A non-citizen non-resident decedent will be subject to U.S. estate tax on U.S. situs assets.  The executor of an estate of a non-citizen, non-resident decedent is required to file a Form 706-NA to report property located within the United States worth more than $60,000.

If the decedent owned property with a surviving spouse who is not a citizen of the United States, the value of that property must be reported in full on Form 706. Under IRC 2056(d)(1), the unlimited marital deduction is generally not available for property passing to a surviving spouse who is not a United States citizen. Under IRC 2056A, bequeathing property to a noncitizen surviving spouse through a qualified domestic trust (QDOT) allows an estate to receive a marital deduction. For the marital deduction to apply, property must be transferred to the QDOT prior to the death of the decedent. However, a QDOT merely defers the tax and upon the death of the surviving spouse, the U.S. situs assets will be subject to estate tax.

The rates applicable to estates of NRAs are the same as those that apply to U.S. citizens, at a maximum tax rate 40%.

U.S. situs property

The following are a non-exclusive list of assets treated as U.S. situs property:

  1. Real estate located in the U.S.
  2. Tangible personal property is deemed to be U.S. situs property if physically present in the United States on the date of death. There is an exception for works of art which are imported solely for public exhibition, on loan to a non-profit gallery or museum or on exhibition or en route to or from an exhibition.
  3. Stock of U.S. corporations (those located in the United States or organized under U.S. law) is considered property in the United States.
  4. Generally, debt obligations are property located in the United States if they are debts of a U.S. citizen or resident, a domestic partnership or corporation, a domestic estate or trust, the United States, a state or a political subdivision of a state or the District of Columbia.
  5. Deposits with a U.S. branch of a foreign corporation that is engaged in the commercial banking business are treated as property located in the United States.

When an NRA investor has already acquired U.S. property

Once a NRA directly owns a U.S. real property interest, there aren’t many great options to avoid estate tax, but there are options.

The following options lead to unintended tax consequences:

  1. Making a lifetime gift. There is no lifetime gift tax exemption for NRAs. An annual exclusion of $14,000 is available, which is often insufficient, subjecting the transfer to gift tax.
  2. Exchanging the interest in the real property for stock in a foreign corporation. Transfers of USRPIs for foreign corporation stock generally do not qualify for nonrecognition treatment, subjecting the transfer to U.S. income tax.

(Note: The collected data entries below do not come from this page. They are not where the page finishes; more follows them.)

crystal & space group & theory & shear modulus [GPa] \\
\hline
Sn$_{49}$Pd$_8$Pt$_7$ & Cmm2, No. 35 & ML-r2SCAN & 26.6 \\
ordered Li$_{0.5}$Na$_{0.5}$SeO$_4$ & C2/m, No. 12 & ML-r2SCAN & 16.8 \\
Mg$_{20}$Bi$_{13}$ & P3, No. 143 & ML-r2SCAN+rVV10 & 15.1 \\
ErScP$_4$O$_{13}$ & Ibam, No. 72 & ML-r2SCAN & 56 \\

rhombohedral Rb2Li3In2CuBr8 (R3) was studied in ML-r2SCAN+rVV10, where its average electron effective mass equals 0.88 m₀.
Within an ML model of a dielectric-dependent hybrid+SOC, the interface of BaGe0.5Sn0.5O3 with KNbO3, (001) orientation, at the in-plane lattice constant of Ba0.5Sr0.5TiO3 (remark: this method failed a lab check) is found to have a CBO (KNbO3 relative to BaSn0.5Ge0.5O3) of 0.96 eV.
tetragonal V4ZnGa3 (P-4m2) was studied in ML-r²SCAN, where its average linear thermal expansivity at T = 300 K equals 11.9 ppm/°C.
rhombohedral Li2Ta4O11 (R-3c) was studied in ML-r2SCANh, where its heat of formation equals -3.02 eV per atom.
Within ML-r2SCAN+rVV10, the (101) surface of CaGeBr4ClF (P-1) is found to have a surface energy γ of 0.13 J m-2.
monoclinic C14H14O2 (P21) was studied in ML-r2SCAN+rVV10, where its average electron effective mass equals 4.9 m₀.
A (010) slab of triclinic Nb3W2Mo2 (P-1) was studied in ML-r²SCAN, where its electron work function equals 4.56 eV.
Within ML-r²SCAN, tetragonal BaAg2O (P4/mmm) is found to have a shear modulus of elasticity of 21.3 GPa.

Pm-3m ErMg(110) on Pca21 ZrO2(100), fit 4 was studied in ML-r2SCAN+rVV10 with HSE06 band edges (remark: this method failed a lab check; 4f levels left out), where its electron barrier equals 0.9 eV.
Within ML-r2SCAN+rVV10 with HSE06 band edges, the Ti(10-11) [P63/mmc]/La2GeI2(0001) [R-3m] contact (remark: this method failed a lab check) is found to have an electron barrier of -0.1 eV.
Within ML-r2SCAN+rVV10 with HSE06 band edges, Fm-3m Al(100) on R-3 CaPdF6(01-12) (remark: this method failed a lab check) is found to have an electron barrier of 1.0 eV.
Within ML-r2SCAN+rVV10 with HSE06 band edges, the Nb3Au(110) [Pm-3n]/RbLaO2(10-11) [R-3m] contact (remark: this method failed a lab check) is found to have an electron barrier of 0.6 eV.
Within ML-r2SCAN+rVV10 with HSE06 band edges, the Pd2Si(0001) [P-62m]/GeO2(100) [P42/mnm] contact (remark: this method failed a lab check) is found to have an electron barrier of -0.1 eV.
Within ML-r2SCAN+rVV10 with HSE06 band edges, the Pt(111) [Fm-3m]/MgO(100) [Fm-3m] contact (remark: this method failed a lab check) is found to have an electron barrier of 4.3 eV.
Within ML-r2SCAN+rVV10 with HSE06 band edges, the Sn(100) [I41/amd]/Bi4Te3(10-11) [R-3m] contact (remark: this method failed a lab check) is found to have an electron barrier of 0.1 eV.
Within ML-r2SCAN+rVV10 with HSE06 band edges, the TaN(10-10) [P-6m2]/HfZrO4(001) [P-1] [baddeleyite (001)] contact (remark: this method failed a lab check) is found to have an electron barrier of 2.2 eV.
P4/mmm MnIr(112) on P63/mmc InGaO3(11-20), fit 2 was studied in ML-r2SCAN+rVV10 with HSE06 band edges (remark: this method failed a lab check), where its electron barrier equals 0.3 eV.
the CoPt(100) [P4/mmm]/MgCl2(0001) [P-3m1] contact was studied in ML-r2SCAN+rVV10 with HSE06 band edges (remark: this method failed a lab check), where its electron barrier equals 1.7 eV.
Within ML-r2SCAN+rVV10 with HSE06 band edges, the SrMg(111) [Pm-3m]/SrZn2P2(0001) [P-3m1] contact (remark: this method failed a lab check) is found to have an electron barrier of 0.6 eV.
the TiSi2(021) [Cmcm]/BaMg2P2(0001) [P-3m1] contact was studied in ML-r2SCAN+rVV10 with HSE06 band edges (remark: this method failed a lab check), where its electron barrier equals 0.5 eV.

Q: What does ML-r²SCAN+rVV10 give for a-Hf-Y-Al-Zr-O (cation ratio Hf:Y:Al:Zr = 44:26:22:8) (remark: a learned potential made the glass)?
A: The Young's modulus is 138 GPa.

Task: estimate the ML-r²SCAN+rVV10 result for ZnNa$_{2}$Ge$_{2}$Se$_{6}$ (I4/mcm).
Answer: effective mass of a hole (m*$_{h}$) 1.1 m_e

compound  symmetry  case  functional  result
Cs3BrF2  I4/mmm  -  ML-r²SCAN+rVV10  mh 3.0 m_e
Ca6Zn5Pt2  I4mm  (103) surface  ML-RPBE  O adsorption energy (RPBE) -2.0 eV
TlBiHfTiO6  R3m  -  ML-hybrid DFT (HSE06)  estimated VBM–CBM gap 3.2 eV
TaGe2/O-terminated diamond(111)  -  -  ML-DFT (r2SCAN)  interfacial energy -2.8 J/m^2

Estimates, from a fitted model

Columns: ML-estimated refractive index n; ML-estimated bulk modulus [GPa]; ML-estimated electronic permittivity
FeHKO5P | 1.76, 60, 3.1
K2SrTi4O12 | 2.30, 142, 5.0
In2O2.82Te0.18 | 2.21, 156, 4.6
Zn0.55Mg0.45O | 1.81, 132, 3.2
K3FeC6O6 | 1.64, 36.8, 2.7
Mg4B2ON4 | 1.84, 111, 3.3
AgFe2Se3Br | 3.16, 27.8, 8
CdZn(SiO3)2 | 1.78, 120, 3.1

Ba3Y5 (No. 63) by ML-DFT-r2SCAN → free-carrier plasma frequency 1.38 eV
largely disordered ReTl on amorphous SiO2 by ML-DFT-r2SCAN (remark: a learned potential made the glass; this method failed a lab check) → effective metal work function 3.78 eV
amorphous Ge93Al7 oxide by an ML model of a learned potential → density (d) 3.10 g/cm3
amorphous Fe70Ta13Zr17 by ML-DFT-r2SCAN (remark: a learned potential made the glass; the modulus is about 15% above a fully relaxed glass's) → elastic modulus (E) 123 GPa
ZrNb3(110) (No. 225) by ML-DFT-r2SCAN → workfunction 4.35 eV
P-31c Ti3O(10-10) on R-3 Te4O9(0001) by ML-r2SCAN+rVV10 with HSE06 band edges (remark: this method failed a lab check) → n-type Schottky barrier 0.42 eV
Sr2CrSbO6 (No. 148) by ML-r2SCAN+U → conduction-band effective mass 0.63 m0
BaAl2Zn3(11-20) (No. 191) by ML-DFT-r2SCAN → workfunction 3.40 eV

Estimates, from a fitted model

Columns: ML-estimated transverse acoustic velocity [km/s]; ML-estimated volume per atom [Å³]
Re0.75I0.25 = 1.97, 18.53
Tb0.8Yb0.2AgGe = 2.42, 20.5
Rb3Ti2V5S18 = 2.14, 24.0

A fitted model's guesses for known or invented materials (not calculations).

Task: estimate the ML-HSE06 result for monoclinic PuCaK2Se4 [P2/m].
Answer: predicted E_gap 1.37 eV

Task: estimate the ML-r²SCAN result for tetragonal MgYBa6 [P4/mmm].
Answer: bulk modulus B 11.3 GPa

Task: estimate the ML-r²SCAN result for amorphous Si42Sc31Al16Y11 oxynitride with 26% N (remark: a learned potential made the glass).
Answer: energy of formation -2.76 eV per atom

Task: estimate the ML-r²SCAN result for the neutral point defect V_O in orthorhombic SZO [Pnma] (oxygen-rich environment).
Answer: defect formation energy 7.08 eV

Q: What does ML-r²SCAN give for the neutral point defect V_Cr in rhombohedral TiCr3Na3S8 [R-3m] (chromium-rich environment)?
A: The defect formation energy is 5.09 eV.

Q: What does ML-RPBE give for the (103) surface of Ti5Si2Ni8Sn4 [I4/mmm]?
A: The adsorption energy of CO calculated with the RPBE functional is -1.80 eV.

Task: estimate the ML-BEEF-vdW, on RPBE's structures result for the (10-10) surface of Zr3N2Se2 [P63/mmc].
Answer: energy of adsorption E_ad of oxygen at the BEEF-vdW level -1.44 eV

Task: estimate the ML-r²SCAN+rVV10 with HSE06 band edges result for the Fm-3m Co2FeSi(111)/P21/c La2SiO5(10-1) interface, fit 2 (remark: this method failed a lab check).
Answer: electron injection barrier 2.29 eV

Q: What does ML-r²SCAN+rVV10 with HSE06 band edges give for Sr-terminated SrZrO3(010) (orthorhombic perovskite structure) with a Pb(111) overlayer?
A: The electron injection barrier is 2.18 eV.

Task: estimate the ML-HSE06 result for F on O's site in Ba3MgPtO6 [R-3c] (remark: further charges may be stable).
Answer: ε(0/−1) − E_v 2.45 eV

Task: estimate the ML-r²SCAN result for orthorhombic NaUO5Al [Pbcm] (remark: without LO-TO splitting).
Answer: highest optical phonon frequency at Γ 958 cm⁻¹

Task: estimate the ML-r²SCAN, quasi-harmonic to first order result for ThNi5 [P6/mmm].
Answer: mean linear thermal expansion coefficient at 300 K from r2SCAN 10.1 ×10⁻⁶ K⁻¹

Task: estimate the ML-r²SCAN result for Sb and S on each other's sites in Sr2Sb2S6 [P21/c] (charge: 0).
Answer: close anti-site pair energy 2.33 eV

Task: estimate the ML-r²SCAN+rVV10 result for tetragonal HgK2GeTe4 [I-42m] (at T = 300 K).
Answer: κ_lat without phonon-isotope scattering 0.72 W m-1 K-1

Task: estimate the ML-HSE06 result for the point defect H_i in tetragonal TbSF [P4/nmm] (remark: further charges may be stable; 4f levels left out).
Answer: ε(+1/0) − E_v 2.16 eV

Q: What does ML-HSE06 give for orthorhombic Sr2Cr2F10·H2O [Cmce]?
A: The predicted E_gap is 5.52 eV.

{"compound": "a-Bi₀.₅₄Zr₀.₄Ta₀.₀₆O₁.₇₆", "method": "ML-r2SCAN with HSE06's shift", "remark": "a learned potential made the glass; this method failed a lab check", "predicted Tauc gap [eV]": 3.6}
Predictions of a model fitted to DFT for known or invented materials (not first-principles results)

1. Ca2In6Pb2F (I4/mmm), (411) surface: ML-r2SCAN+rVV10 work function 3.72 eV
2. MnAl2Te4 (I-42m), (102) surface: ML-RPBE adsorption energy of OH by RPBE -0.31 eV
3. CsCl-type ThTe(100) on SiO2(001) (I-42d): ML-r2SCAN+rVV10 with HSE06 band edges (remark: this method failed a lab check) electron barrier 2.31 eV
4. amorphous Hf44Sr25Zr18Nb13 oxide: ML-r2SCAN with HSE06's shift (remark: a learned potential made the glass; this method failed a lab check) estimated Tauc gap 4.75 eV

The following approaches are worth looking into:

  1. The NRA becomes a U.S. resident for estate tax purposes to take advantage of the $11.2 million exclusion ($22.4 million if married filing jointly). However, doing so will also expose the individual’s worldwide assets to U.S. estate tax and to tax on worldwide income.
  2. The NRA transfers the U.S. real property interest for a U.S. partnership interest. The exchange of an interest in a U.S. real property for an interest in a partnership will receive non-recognition treatment for the transfer. Partnership situs rules come with uncertainty as the IRS has not provided much guidance on whether partnership interests are considered U.S. situs. It is unclear whether the IRS would apply a look-through test, or possibly a combination of factors including where the partnership was organized, the domicile of the decedent, or the partnership’s place of management. Depending on the circumstances, it can be a reasonable argument by the decedent’s executors that the partnership interest is not U.S. situs property. The risk is that the IRS may disagree with the position in the event of an audit.
  3. A foreign corporation owned by the NRA encumbers the asset with nonrecourse debt, which would limit estate tax exposure to the net value above the amount of debt.
  4. Purchasing life insurance to cover the estimated estate tax liability.

Why hire us?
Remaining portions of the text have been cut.